September 16. 348 pages
Publisher: Algonquin Books
ISBN-13: 9781565124905

Critics' consensus:

Book Description: In a remote and dusty corner of the world, forgotten for nearly three thousand years, lived an ancient community of Kurdish Jews so isolated that they still spoke Aramaic—the language of Jesus. Mostly illiterate, they were self-made mystics and gifted storytellers, humble peddlers and rugged loggers who dwelt in harmony with their Muslim and Christian neighbors in the mountains of northern Iraq. To these descendants of the Lost Tribes of Israel, Yona Sabar was born.

In the 1950s, after the founding of the state of Israel, Yona and his family emigrated there with the mass exodus of 120,000 Jews from Iraq—one of the world's largest and least-known diasporas. Almost overnight, the Kurdish Jews' exotic culture and language were doomed to extinction. Yona, who became an esteemed professor at UCLA, dedicated his career to preserving his people's traditions. But to his first-generation American son Ariel, Yona was a reminder of a strange immigrant heritage on which he had turned his back—until he had a son of his own.

My Father's Paradise is Ariel Sabar's quest to reconcile present and past. As father and son travel together to today's postwar Iraq to find what's left of Yona's birthplace, Ariel brings to life the ancient town of Zakho, telling his family's story and discovering his own role in this sweeping saga. What he finds in the Sephardic Jews' millennia-long survival in Islamic lands is an improbable story of tolerance and hope.

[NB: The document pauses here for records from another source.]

First-principles data

Formula  Space group  Case  Functional  Remark  Result
Sr5Ti5O13  P-1  -  r2SCAN meta-GGA  with most of the surface rearranged  elongation of the equilibrium morphology 1.04; flatness of the equilibrium crystal habit 1.02; Wulff area fraction of the main facet family 12 %; area-weighted mean surface energy from the Wulff construction 1.083 J m⁻²; energy of formation for a particle 5 nanometres in size -3.117 eV per atom; particle sphericity from the Wulff construction 0.95
orthorhombic Co₂MoTa₃  No. 42  -  r2SCAN meta-GGA  -  mean atomic volume 15.0 A^3/atom
V2InC  P63/mmc  -  r2SCAN meta-GGA  -  shear modulus G 113 GPa; modulus of elasticity 276 GPa
(310) tetragonal PbTi₄ surface  No. 87  -  r2SCAN meta-GGA  -  work function Φ 4.00 eV
orthorhombic K₂Pt₂Sn  No. 71  -  r2SCAN+rVV10  -  magnetization M 0.00 μ_B/atom
cubic C₃Sc₄  No. 220  -  r2SCAN+rVV10  -  formation energy per atom -0.67 eV per atom
monoclinic ordered SnTe₀.₂₅Se₀.₇₅  No. 6  -  HSE06 hybrid DFT  -  calculated band-gap energy 0.80 eV
(001) orthorhombic AgCuIn₂S₈Sn₂ surface  No. 20  -  r2SCAN+rVV10  -  surface energy 0.55 J m⁻²
LiBi  P4/mmm  -  r2SCAN+rVV10  -  elongation of the equilibrium morphology 1.14; flatness of the equilibrium crystal habit 1; area-weighted mean surface energy from the Wulff construction 0.48 J m⁻²; energy of formation for a particle 5 nanometres in size -0.315 eV per atom; particle sphericity from the Wulff construction 0.92
hexagonal AgBiNa  No. 187  -  r2SCAN+rVV10  with spin-orbit coupling  E_compound − E_competing phases 76 meV/atom
FeNi5Al2  Pbam  (010) surface  r2SCAN meta-GGA  -  work function Φ 4.34 eV
ScZr6N8  Fm-3m  -  a learned potential, on slabs that it relaxed and DFT didn't  -  area-weighted surface energy of the Wulff shape (MLIP-relaxed slabs, no DFT relaxation) 1.80 J m⁻²; percentage area of the dominant form in the equilibrium habit, from slabs optimised with a machine-learned interatomic potential and not DFT 93.9 %; flatness of the Wulff construction from slabs optimized with a machine-learned interatomic potential and not with DFT 1; equilibrium morphology elongation (slabs optimised with an ML potential, not with DFT) 1; sphericity of the equilibrium crystal shape from slabs relaxed with a machine-learning potential rather than DFT 0.82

At the harmonic transition-state theory on optB88-vdW//rev-vdW-DF2 level, the reaction CH3C(CH)C(CH3)CHO* → CH3C(C)C(CH3)CHO* + H* on Ru(10-15) (remark: the same calculation in rev-vdW-DF2 missed its lab check on barriers) shows a log10(k_f/s⁻¹) at 200 °C of 12.6, a log10(k_f/s⁻¹) at 300 °C of 12.8, a log10(k_f/s⁻¹) at 400 °C of 12.9 and a lg(k_rev/s⁻¹) at 300 °C, site-normalised, unit coverages of 5.8. At the optB88-vdW//rev-vdW-DF2 level, atomic O adsorbed on Ir(111) precovered with 1.9 acac per nm² (1.61 nm² cell, acac: acetylacetonate) (remark: the same calculation in rev-vdW-DF2 missed its lab check on clean surfaces) shows a formation energy relative to H₂O(g) and H₂(g) of 0.38 eV. According to r2SCAN meta-GGA, an O atom (of a hydroxyl; neighbours In at 2.22 Å (which has 6 O), In at 2.25 Å (6 O), Zn at 2.32 Å (5 O); H at 0.976 Å; 0.98 Å from the defect) at interstitial H (charge +1; as a hydroxyl; nearest metals Zn at 2.3 Å, In at 2.7 Å, In at 2.7 Å, In at 2.8 Å and Zn at 3.0 Å) in amorphous InGaZnO4 (cooled at 3 K/ps) (remark: such values missed their lab check; a learned potential made the glass) has a ¹⁷O C_Q of -5.57 MHz and an electric-field-gradient (EFG) asymmetry η of 0.25. According to PBEsol + Landauer transport, Ni-site Ag in the Σ5 (310)/[001] symmetric tilt GB of NiAl with the CsCl structure (number of solute atoms per unit GB area = 1.29 nm⁻²) (remark: the same calculation in r2SCAN missed its lab check on pure metals' clean boundaries; may not be converged) has a change in specific resistance relative to the clean grain boundary of 0.037 fΩ m², a specific resistance of 0.593 fΩ m², a ⟨R⟩, average electron reflection probability of 37.4 % and an area-normalised Landauer conductance, G/A of 0.6302 ×10¹⁵ S/m².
When TiSi₂ [Cmcm, orthorhombic] (stoichiometric compound) is calculated with r2SCAN + transition-state theory with r2SCAN vibrations (remark: this method missed its lab check on diffusion in compounds; leaves out a mechanism that could be faster; a lower path may exist), the local Arrhenius slope −k_B ∂ln D/∂(1/T) at 300 °C for net-transport, non-tracer D of Ti along c is 4.22 eV, the lg D of Ti parallel to c at 100 °C, mass-transport diffusivity rather than tracer diffusivity, D in cm² s⁻¹ is -56.3, the lg D of Ti parallel to c at 300 °C, mass-transport diffusivity rather than tracer diffusivity, D in cm² s⁻¹ is -36.4, the lg D of Ti parallel to c at 400 °C, mass-transport diffusivity rather than tracer diffusivity, D in cm² s⁻¹ is -30.9, the D_0 of Ti for net transport (not tracer), ∥ c is 6 cm²/s and the activation volume ΔV* of the net-transport diffusion coefficient of Ti along c (not the tracer coefficient) is 1.58 atomic volumes.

Calculated properties

Compound; System; Functional; Remark; O 1s binding energy shift without final-state effects, relative to the O average in the defect-free film [eV]; ΔE_B(O 1s, initial state) with respect to the same site in the defect-free cell [eV]
InGaZnO4 (amorphous, low density, 5.24 g/cm³); "O atom (bonded to 1 In, 1 Ga and 1 Zn; 3.47 Å from the defect) at an O vacancy holding two H (charge +2; as one H on metal and a hydroxyl; the missing O was bonded to 1 In, 1 Ga and 1 Zn; nearest metals Ga at 1.6 Å, Zn at 2.0 Å, Zn at 3.0 Å, In at 3.0 Å and In at 3.6 Å)"; r2SCAN; "not checked against measurements; a learned potential made the glass; without the cell's charged background, about 0.2 eV higher per unit of positive charge; with the core hole its sign may differ"; 0.38; 0.08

DFT results

Task: estimate the r²SCAN result for La2RhSiP (P4/nmm).
Answer: ΔHf -1.34 eV atom⁻¹

Q: What does r²SCAN give for Fe3Ni3H2 (Cmmm)?
A: The max. atomic moment is 3.10 μ_B, the saturation magnetic polarisation Js is 1.67 T, the unsigned degree of spin polarisation at EF is 46 % and the energy gain of the FM state over the most stable alternative spin configuration is 82 meV per magnetic atom.

Task: estimate the r2SCAN+U result for KMnF3 (potassium manganese fluoride) (Cmcm).
Answer: calculated density 3.47 g cm⁻³ and energy above the convex hull of competing phases 43 meV per atom
Experiment gives KMnF3 (perovskite, Pm-3m) a density of 3.409 g/cm³ (single crystal, 298 K, X-ray density).

Task: estimate the PBE result for CrReO4 (C2/m).
Answer: mean atomic volume 10.4 Å3/atom
Experiment gives it a volume of 10.23 Å³/atom (diffraction).

Q: What does PBE give for AcPo (Pm-3m)?
A: The ΔHf is -1.13 eV atom⁻¹.

Q: What does r²SCAN give for Ca2AgGa (Fm-3m)?
A: The calculated density is 4.34 g cm⁻³, the energy above the convex hull of competing phases is 45 meV per atom, the cohesive energy per atom is 2.84 eV atom⁻¹ and the total DOS at the Fermi energy is 0.60 per eV per atom.

Task: estimate the r²SCAN result for Np2Ti (P6/mmm).
Answer: shear modulus of elasticity 37.7 GPa and tensile modulus 94 GPa

Q: What does r²SCAN give for BaSrZr2O3N2 (P4/nmm)?
A: The mean atomic volume is 15.9 Å3/atom.

Q: What does the RPA on formation and cohesion (on PBEsol's orbitals) give for Pd2CuSn (P4/mmm) (remark: from white Sn)?
A: The compound formation energy from RPA total energies is -0.45 eV atom⁻¹.

Task: estimate the PBE result for CeNi2Al5 (Immm).
Answer: compression modulus 97 GPa

Q: What does r²SCAN give for Lu2Mn2Si2C (C2/m)?
A: The net magnetization is 0.00 μB/atom.

Task: estimate the r²SCAN result for Sr4CuFe3O12 (Im-3m).
Answer: ΔHf -2.12 eV atom⁻¹

Q: What does HSE06 give for rutile-type BeF2 (P42/mnm)?
A: The net magnetization is 0.00 μB/atom.

Task: estimate the r2SCAN+U result for Li3Ni4O8 (R-3).
Answer: mean atomic volume 8.9 Å3/atom

Q: What does r²SCAN give for LaZnPb (P6_3/mmc)?
A: The ΔHf is -0.66 eV atom⁻¹.

Q: What does r2SCAN+U+rVV10 give for V2Br5Cl (Fdd2)?
A: The calculated density is 4.14 g cm⁻³ and the energy above the convex hull of competing phases is 4 meV per atom.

DFT results

crystal, experiment, method, remark, result
hexagonal Laves phase ReBe2, "a = 4.354, c = 7.101 Å (MgZn2 type)", r2SCAN meta-GGA, -, lattice constant a 4.357 Å; lattice constant c 7.109 Å
gas-phase dissociation AlEtCl → AlCl + C2H5, -, B2GP-PLYP-D3(BJ)//ωB97X-D3(BJ), not checked against measurements, bond dissociation energy at 0 K 1.23 eV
DFT results

## underdense amorphous InGaZnO4 of density 4.75 g/cm³, In atom (bonded to 5 O; 3.09 Å from the defect) at an O vacancy (charge 0; the missing O was bonded to 1 Ga and 2 Zn; nearest metals Ga at 1.5 Å, Zn at 1.7 Å, Zn at 2.8 Å, In at 3.1 Å and Ga at 3.6 Å)
r²SCAN results
remark: not checked against measurements; a learned potential made the glass; with the core hole its sign may differ
In 1s BE shift (initial state only) vs. mean In BE of the defect-free film: 0.04 eV
initial-state chemical shift of the In 1s XPS binding energy from the same atom's defect-free value: -0.04 eV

amorphous In-Zn mixed oxide with a molar In-to-Zn ratio of 1:5, Zn atom (bonded to 4 O; 2.43 Å from the defect) at interstitial H (charge -1; as a hydroxyl; nearest metals Zn at 2.4 Å, Zn at 2.4 Å, Zn at 2.6 Å, Zn at 2.8 Å and Zn at 2.9 Å) by DFT-r2SCAN (remark: such values missed their lab check; a learned potential made the glass; it may ionize in a larger cell; metals trap two of the electrons, and in HSE06 such forms are almost never as stable as charge +1; includes a lasting rearrangement of the glass) => ⁶⁷Zn quadrupole coupling constant (C_Q) 13.7 MHz, electric-field-gradient (EFG) asymmetry η 0.50
amorphous In-Ga-Zn oxide (In:Ga:Zn = 1:3:2), Zn atom (bonded to 4 O at 1.94 to 2.11 Å), defect-free, quenched sample 2 by DFT-r2SCAN (remark: such values missed their lab check; a learned potential made the glass) => ⁶⁷Zn quadrupole coupling constant (C_Q) 21.8 MHz, electric-field-gradient (EFG) asymmetry η 0.08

Compound & Symmetry & Case & Theory & Mean isomer shift against CaSnO3 or SnO2 [mm/s] \\
\hline
Ba4TiSn3Si12O36 & P312 & 119Sn Mössbauer spectrum & DFT (r2SCAN) & -0.19 \\
Y4ZnSn3 & Pmm2, no. 25 & tin-119 Mössbauer spectra & DFT (r2SCAN) & 1.84 \\
NiPd2Sn4 & C2/m, no. 12 & tin-119 Mössbauer spectra & DFT (r2SCAN) & 2.11 \\
La3Rh2Pd2Sn4 & Immm, no. 71 & tin-119 Mössbauer spectra & DFT (r2SCAN) & 1.74 \\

Populated by Kurdish chieftains, trailblazing linguists, Arab nomads, devout believers—marvelous characters all— this intimate yet powerful book uncovers the vanished history of a place that is now at the very center of the world's attention.


Prepublication Reviews:
"Starred Review. Sabar offers something rare and precious-a tale of hope and continuity that can be passed on for generations. " - Publishers Weekly.

"A well-researched text falling somewhere between journalism and memoir, sustained by Mesopotamian imagination." - Kirkus Reviews.


Note:
Ariel Sabar covered the 2008 U.S. presidential campaigns for the Christian Science Monitor and is a former staff writer for the Baltimore Sun and the Providence (RI) Journal. His work has also appeared in the New York Times, the Washington Monthly, Mother Jones magazine, and other publications. He lives with his wife and two children in Washington, DC.